I don’t really know how to phrase this information or when to tell him. It’s the first time since my partner and I opened the relationship that I’ve wanted to pursue someone in this particular way. I also think, but can’t be sure, that the man I’m attracted to only recently found out I had a partner, and I’m now also worried that he’ll think I deceived him in some way or will interpret our flirtations to mean that I’m in the habit of cheating. I was on the lookout for an organic moment to slip into the conversation that I’m in an open relationship, but one never arose, as it’s not something I’m in the habit of blurting out, and I don’t let it become common knowledge, as it’s tiring to explain over and over. I think I just need a script for this and probably to tell him before or at the same time as asking him out. It’s scary, though. I have literally no idea how he’ll react.
—Would-Be Ethical Slut

Re: I think you should let this crush be just that.

  • banana468 said:
    I think opening things up to anyone with whom you have a professional relationship can be the recipe for disaster. 

    Leave it alone.
    Yeah, I think LW would just be borrowing trouble with the many layers of complication this situation could bring to the table. 
  • I'm going under the assumption they are unlikely to be working together in the future.

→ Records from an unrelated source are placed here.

Simulation summary

r²SCAN on r²SCAN+rVV10 geometries predicts that intact adsorbed SiMe3(NMe2) on bare Si(100), with buckled dimers (p(2×2)) (coverage 0.85 per nm²) has a ΔE_vac relative to the adsorbate-free surface of -1.42 eV.

r²SCAN on r²SCAN+rVV10 geometries predicts that intact adsorbed AlCl3 on dehydrated a-SiO2 (strained, exposed Si sites, 1.4 free OH nm⁻²) (at a coverage of 0.69/nm²) (remark: one small patch, and a learned potential made the glass; the surface is metastable, as it has a lower form; at best metastable, as a reacted form is lower) has a ΔE_vac relative to the adsorbate-free surface of 0.40 eV.

r²SCAN on r²SCAN+rVV10 geometries gives intact adsorbed NH3 on hydroxylated monoclinic HfO2(-111), with 2.3 terminal OH and 2.3 bridging OH per nm² (coverage 0.76 per nm²) a ΔE_vac relative to the adsorbate-free surface of -0.47 eV.

r²SCAN on r²SCAN+rVV10 geometries predicts that reacted hexafluoroacetylacetone (enol) (split into C5HF6O2 (with no bond to the surface) and H (on N)) on (0001)-oriented β-Si3N4 with surface concentrations of 6.0 × 10¹⁴ NH2/cm² and 6.0 × 10¹⁴ NH/cm² (at a coverage of 0.67/nm²) (remark: other products may be lower) has a ΔE_vac relative to the adsorbate-free surface of 1.23 eV.

r²SCAN on r²SCAN+rVV10 geometries gives intact adsorbed EtOH on hydroxylated α-Al2O3(0001), with 15.3 bridging OH per nm² (coverage 0.73 per nm²) a ΔE_vac relative to the adsorbate-free surface of 0.02 eV.

r²SCAN on r²SCAN+rVV10 geometries gives reacted hexafluoroacetylacetone (enol) (split into C5HF6O2 (on Zr) and H (on O)) on bare monoclinic ZrO2(-111) (coverage 0.75 per nm²) (remark: other products may be lower) a ΔE_vac relative to the adsorbate-free surface of -0.20 eV.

    I want more details!  I was assuming this was a very platonic, work relationship with only the very lightest of flirting.  Perhaps not even going past just non-work related friendly banter.  But it sounds like the flirting was substantial enough that now she is worried he thinks she is in the habit of cheating.

    Since she would like to keep him as a friend anyway, I think she should work on that first.  She might find even being friends with him turns out to be a no-go.  At least that has been my experience with co-workers I was close to, even friends with outside of work, once we were no longer working at the same place.  I think the majority of the time those friendships just naturally fizzle out, over time.

    But, if the friendship works out.  It will naturally become more of a friendship because they are friends as opposed to a friendship because they were working together.  And then, before it gets too entrenched in the "friend" zone, she will probably know him better and can reevaluate if she should approach him about her romantic interest.  There would also be a lot more opportunity for him to find out organically that she is in an open relationship, once they are friends who don't work together. 

    Wedding Countdown Ticker
  • So I’m with S+S on this one.  I read it as “project over” = work over but it’s very vague because she has means to talk to him still, obviously.  I don’t really have advise for LW. She may have lost her chance?

  • banana468 said:
    I think opening things up to anyone with whom you have a professional relationship can be the recipe for disaster. 

    Leave it alone.
    I totally agree. The project they were working on may be over, but you can never be 100% sure who you're going to see/work with again. I think this is a situation where it's best to keep work life and personal life separate.
    image
  • banana468 said:
    I think opening things up to anyone with whom you have a professional relationship can be the recipe for disaster. 

    Leave it alone.
    Agreed. I had a workplace FWB in my 20s. It got really awkward afterwards.

    Also, as someone who has been in an open relationship previously, I can safely say that it’s unwise to be out about that aspect of your life in a professional setting. A lot of people tend to equate open relationships with cheating and will jump to unwanted conclusions about LW.